In a statement Monday, the West Virginia Prosecuting Attorneys Association said the group needed to set the record straight on those concerns, which began circulating in recent weeks after one of the state’s county prosecutors told media outlets he’d heard rumblings about such charges from his counterparts in other counties.

“The West Virginia Prosecuting Attorneys Association wishes to clarify that recent public statements made regarding this subject do not reflect the consensus, official position or legal interpretation of the association, its officers, board members or members of its Legislative Committee,” the statement said.

The organization’s president, Luke Furbee, in an interview Monday clarified that this was the view of the group’s leadership.

But county prosecutors in West Virginia are elected by voters and presumably could act on their own to decide charges.

Late last month, Raleigh County Prosecuting Attorney Tom Truman told WVNS 59News that a number of the state’s prosecuting attorneys had told him they were open to charging women who miscarry and dispose of their own fetal remains such as by flushing or burying them.

The charges would be filed under a state law related to the disposal of human remains, Truman said, noting he wouldn’t be willing to proceed with such prosecution. While abortion is heavily restricted in West Virginia, state law says women cannot be criminally charged for their own abortions.

The WVPAA’s statement, which doesn’t reference Truman directly, says such charges were never “widely discussed” among West Virginia prosecutors and that women do not need to protect themselves by calling 911 or other officials to report their miscarriages, as Truman suggested.

“The WVPAA wants to make abundantly clear that any assertion that individuals who experience the unfortunate event of a miscarriage in West Virginia should be notifying law enforcement or face potential criminal prosecution is incorrect and not supported by West Virginia law,” the WVPAA said.

WV Free, a reproductive rights group in the state, thanked the group for clearing up the confusion.

“Having a miscarriage is not criminal!” WV Free executive director Margaret Chapman Pomponio said in a statement, praising the WVPAA for “the crystal-clear statement.”
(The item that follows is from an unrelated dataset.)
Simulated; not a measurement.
{"what": "Modifying a surface, as before an etch: OH replaced by F, on a rearranged form of amorphous SiO₂ with OH", "coverage": "2 exchanges in the cell, which is 1.4 per nm²", "series": "The coverage changes, through 1, 2, 4 and 6 in the cell.", "method": "Plane-wave PAW DFT in our DFT code, with a smooth cutoff centred on 570 eV, a Γ-centred 2×2 mesh, a dipole correction, and Gaussian smearing of 0.02 eV, extrapolated to zero. Slabs and gases were relaxed in r²SCAN+rVV10. RPBE, rev-vdW-DF2 and HSE06 are single points on the r²SCAN+rVV10 structures and lattice, and of those only rev-vdW-DF2 has dispersion. The cell keeps the untreated lattice, so a modified layer can be strained. Energies have no zero-point, thermal or spin–orbit terms, and none is a barrier. Each slab's energy had a search for lower electronic states, spin-polarised ones included (a lighter one in HSE06). Each gas is the lowest of a few shapes, in each functional's own lowest spin, which needn't be the measured ground state.", "starting_surface": "H₁₂O₆₀Si₂₉, over 145.1 Å². The slab was cut from a glass that the learned potential PET-MAD-S 1.6 quenched from the melt, and that r²SCAN+rVV10 relaxed to zero stress. Its lower part is held, and the cut bonds there are capped with H or OH. That potential chose which silanols to condense, and annealed the top, and r²SCAN+rVV10 then chose among several forms. This is one patch of 1.5 nm² of one glass, whose sites differ from each other and from other patches'. It has strained small rings, and hollows about 5 Å deep. All that, and any count in its name, describes the surface as it was first made. A further search with nothing added, on learned potentials and then in DFT, found a rearranged form, which is the start here. Its energy against the first, in eV a cell, is -1.62 in r²SCAN+rVV10, -2.00 in RPBE and -1.62 in rev-vdW-DF2. Back bonds broken: 3 Si–O. New ones: 2 Si–O. Atoms that lie over 1.2 Å from the first places that they best match: 4 Si (up to 2.2 Å). Its top, from which heights count, lies 0.6 Å above the first form's. A real surface needn't have this form.", "search": "Basin hopping with short anneals, on the learned potentials PET-MAD-XS and PET-MAD-S (1.6), which have no spin, tried 3,714 structures, with the added atoms on the surface, in its bonds and beneath it. The lowest from a search that began on the surface as it was first made was a start and a candidate too. The surface's own atoms could move, but none was added or lost beyond the exchange, which fixes only the net composition. A structure didn't count if a molecule had come off (but for a hydride that hydrogen bonds hold), if two like added atoms had bonded, if one lay among the held atoms, or if it stood over 6 Å above the starting top. DFT calculated 17 of them and relaxed 16, with PET-MAD-S choosing the optimiser's steps. The lowest in this cell needn't be the real surface's form, nor one that it can reach.", "known_errors": "This surface's values haven't been checked against measurements. On elemental metals, r²SCAN+rVV10 overbound 14 measured adatoms by a mean 12% of their bonds (0.41 eV), and RPBE erred by 5%. Against nine measured enthalpies of reactions among main-group gases, the bare electronic energies were off by a mean 2% (0.16 eV) in r²SCAN+rVV10, 8% in RPBE, 5% in rev-vdW-DF2 and 2% in HSE06. Against four of tungsten's fluorides, which also lack spin–orbit coupling, r²SCAN+rVV10 overbound by a mean 7% (0.9 eV). Removal energies haven't been checked against measurements, and aren't etch rates. They can jump by several eV between coverages, with how well the hole heals. RPBE's removal energies can be far below the others'. In one test each on Si, TiN and HfO₂, relaxing the slabs in RPBE at its own volume raised them by 1, 5 and 19% (up to 0.65 eV), which closed under a fifth of that difference. A second search, twice as hard and from another seed, lowered the mean reaction energy by over 0.02 eV in none of 30 plain overlayers, and in 6 of 42 rebuilt layers, by up to 6% (and by 25% in one further case, on TaN). On the same structures and one k-point, VASP differed from our DFT code by a mean 1% in both 27 reaction energies (0.01 eV) and 13 removal energies (0.05 eV).", "lowest_structure_in_r²SCAN+rVV10": "The added atoms lie on the surface, and break none of its back bonds.", "reaction_energies_eV (negative is downhill)": [{"reaction": "OH(surface) + HF(g) → F(surface) + H₂O(g)", "mean_from_the_starting_surface": {"r²SCAN+rVV10": -0.37, "RPBE": -0.4, "rev-vdW-DF2": -0.34, "HSE06": -0.38}, "methods_on_its_sign": "they agree", "mean_from_1_to_2_in_the_cell": {"r²SCAN+rVV10": -0.37, "RPBE": -0.41, "rev-vdW-DF2": -0.34, "HSE06": -0.37}}, {"reaction": "OH(surface) + 1/2 F₂(g) → F(surface) + 1/2 O₂(g) + 1/2 H₂(g)", "mean_from_the_starting_surface": {"r²SCAN+rVV10": -0.7, "RPBE": -0.74, "rev-vdW-DF2": -0.63, "HSE06": -0.67}, "methods_on_its_sign": "they agree"}], "the_modified_layer": {"about": "All in r²SCAN+rVV10, as means over each group. For the surface's own atoms, two numbers are the values before and after the modification. Bonds are judged by distance. A back bond joins two of the starting surface's atoms, other than H and terminal groups, and counts as broken once it's 25% longer or another atom has gone into it. ICOHP (more negative for a stronger covalent bond, and not a bond energy) and the bond order ICOBI come from our DFT code's own, still provisional projection, and compare only between bonds of the same elements. Bader's charges are left out where their basins are in doubt. Löwdin's depend on the projection, and show only trends.", "added_atoms": [{"atoms": "2 F, bonded to 1 Si", "height_over_those_Å": 1.29, "Bader_charge_e": -0.86, "Löwdin_charge_e": -0.47, "F–Si": {"length_Å": 1.568, "ICOHP_eV": -9.19, "ICOBI": 0.69}}], "lowest_and_highest_added_atom_over_the_starting_top_Å": [-1.12, -0.31], "mean_distance_to_the_nearest_like_added_atom_Å": {"F": 6.07}, "the_surface's_atoms": [{"atoms": "2 Si, bonded to 1 F of the added atoms", "rise_Å": -0.01, "Bader_charge_e": [3.35, 3.36], "change_of_Löwdin_charge_e": 0.08, "back_bonds_an_atom": {"before": 3.0, "kept": 3.0}, "kept_back_bonds": {"to": "O", "length_Å": [1.63, 1.622], "ICOHP_eV": [-8.81, -8.96], "ICOBI": [0.747, 0.764]}}], "broken_back_bonds_in_the_cell": 0}, "levels_eV": {"about": "The edges are the highest filled and lowest empty levels on the mesh, from the vacuum over the top face. The whole slab's are often states of its untreated back, so the upper half's take only levels with a third or more of their weight above about the starting slab's middle, and can jump by 1 eV or more as a level crosses that share. They are a thin slab's, which may be surface states, and aren't the bulk's ionisation energy or electron affinity.", "edges": {"r²SCAN+rVV10": {"before": {"whole_slab": [-8.07, -1.61], "upper_half": [-8.07, -1.61]}, "after": {"whole_slab": [-8.37, -1.95], "upper_half": [-8.37, -1.95]}}, "HSE06": {"before": {"whole_slab": [-9.01, -1.45], "upper_half": [-9.01, -1.45]}, "after": {"whole_slab": [-9.31, -1.78], "upper_half": [-9.31, -1.78]}}}, "rise_of_the_vacuum_level_over_the_held_atoms'_potential": {"r²SCAN+rVV10": 0.39, "RPBE": 0.38, "rev-vdW-DF2": 0.38, "HSE06": 0.39}}, "other_structures": {"others_that_r²SCAN+rVV10_relaxed_to_within_0.01_to_0.2_eV_a_cell": 8, "some_with_other_sites_or_bonds (which needn't be the next lowest)": [{"r²SCAN+rVV10_energy_above_this_one_eV_a_cell": 0.18, "added_atoms": "2 F bonded to 1 Si. Broken bonds of the surface's own: 1."}]}, "structure": {"about": "Relaxed in r²SCAN+rVV10, in Cartesian Å, and without its 68 deepest atoms.", "cell": [[12.048, 0.0, 0.0], [-0.184, 12.041, 0.0], [0.0, 0.0, 30.0]], "added": ["F 2.55 6.64 12.83", "F 10.41 2.32 12.02"], "others": ["H 5.68 8.60 12.24", "H 6.21 4.25 11.86", "O 5.78 3.41 11.69", "O 0.46 7.51 11.55", "O 7.62 5.97 11.49", "Si 2.06 7.26 11.48", "O 5.51 8.34 11.33", "H 7.01 6.70 11.33", "O 2.86 8.64 11.23", "O 8.04 2.13 11.03", "Si 9.52 2.75 10.81", "O 9.98 7.03 10.77", "O 4.43 10.73 10.77", "O 9.52 4.36 10.71", "Si 6.48 2.44 10.62", "Si 4.28 9.13 10.60", "Si 8.90 5.84 10.49", "O 5.59 1.10 10.47", "Si 11.46 7.49 10.30", "O 2.35 6.21 10.27", "O 10.57 11.29 9.99", "H 10.61 0.19 9.83", "Si 4.67 11.93 9.70", "O 11.57 8.95 9.61", "O 10.24 2.08 9.49", "O -0.08 6.31 9.28", "O 6.59 3.17 9.16", "O 3.41 0.33 9.10", "O 4.30 8.79 9.03"]}, "beyond_DFT": {"method": "The RPA is exact exchange and the random-phase approximation's correlation on PBEsol's orbitals, in our DFT code, as single points without spin on the r²SCAN+rVV10 structures, and rSE adds renormalised single excitations. The slabs have one shifted k-point, or 2×2 where that needed a large correction, and 10 Å or more of vacuum, and the response a cutoff of 200 eV, with our DFT code's own corrections for the mesh and that cutoff. A 2×2 mesh moved three such energies by at most 2%, and six with large corrections by 1 to 22% (about 0.02 eV at most). 400 eV moved three on Si(100) by about 1%. These values haven't been checked against measurements.", "k_mesh": "1×1", "reaction": "OH(surface) + HF(g) → F(surface) + H₂O(g)", "mean_from_the_starting_surface_eV": {"RPA": -0.37, "RPA+rSE": -0.39}}, "run_times": ["r²SCAN+rVV10 relaxation of the starting surface in our DFT code, with other functionals' single points, 2 runs (101 atoms): 621 to 780 s each on 16 vCPUs (AMD EPYC).", "r²SCAN+rVV10 relaxations of a gas in our DFT code, with other functionals' single points, 5 runs (2 to 3 atoms): 29 to 1,851 s each on 8 vCPUs (AMD EPYC).", "r²SCAN+rVV10 relaxations with the treatment undone, in our DFT code (101 atoms): 941 s on 16 vCPUs (Intel Xeon).", "HSE06 single points in our DFT code, from r²SCAN+rVV10's states, 2 runs (99 to 101 atoms): 725 to 789 s each on 32 vCPUs (Intel Xeon).", "basin hopping on the learned potentials PET-MAD-XS and PET-MAD-S (1.6), 2 runs (99 atoms): 944 to 1,279 s each on 16 vCPUs (AMD EPYC, Intel Xeon).", "r²SCAN+rVV10 relaxations of a coverage's candidates in our DFT code, with other functionals' single points (99 atoms): 2,167 s on 16 vCPUs (AMD EPYC).", "a look for atoms to remove, on the learned potential PET-MAD-S (1.6): 2 s on 16 vCPUs (AMD EPYC).", "the RPA on PBEsol's orbitals, in our DFT code, 3 runs (3 to 101 atoms): 14 to 70 s each on one H100.", "the RPA on PBEsol's orbitals, in our DFT code (2 atoms): 10 s on one H200."]}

The Raleigh County government did not immediately respond to requests for comment from Truman or other officials about the WVPAA’s response to his warning.

When he spoke to local media late last month and later to CNN, Truman said his concerns were based on conversations he’d had with his fellow prosecuting attorneys and shared specific details about what could be factored into charges.

“The kind of criminal jeopardy you face is going to depend on a lot of factors,” Truman told WVNS 59News. “What was your intent? What did you do? How late were you in your pregnancy? Were you trying to hide something, were you just so emotionally distraught you couldn’t do anything else?”

These are real risks following the fall of Roe v. Wade, he told CNN.

“It’s a different world now, and there’s a lot of discretion that prosecutors have, and some of them have agendas where they would like to make you an example,” he said.

It wouldn’t be the first time a woman was criminally charged in connection with her miscarriage. In 2023, an Ohio woman was charged with abuse of a corpse after she flushed the fetal remains from her miscarriage at 21 weeks of pregnancy. And in April, a Georgia woman was arrested for allegedly throwing away fetal remains from her miscarriage. She spent two nights in jail before being released on bail.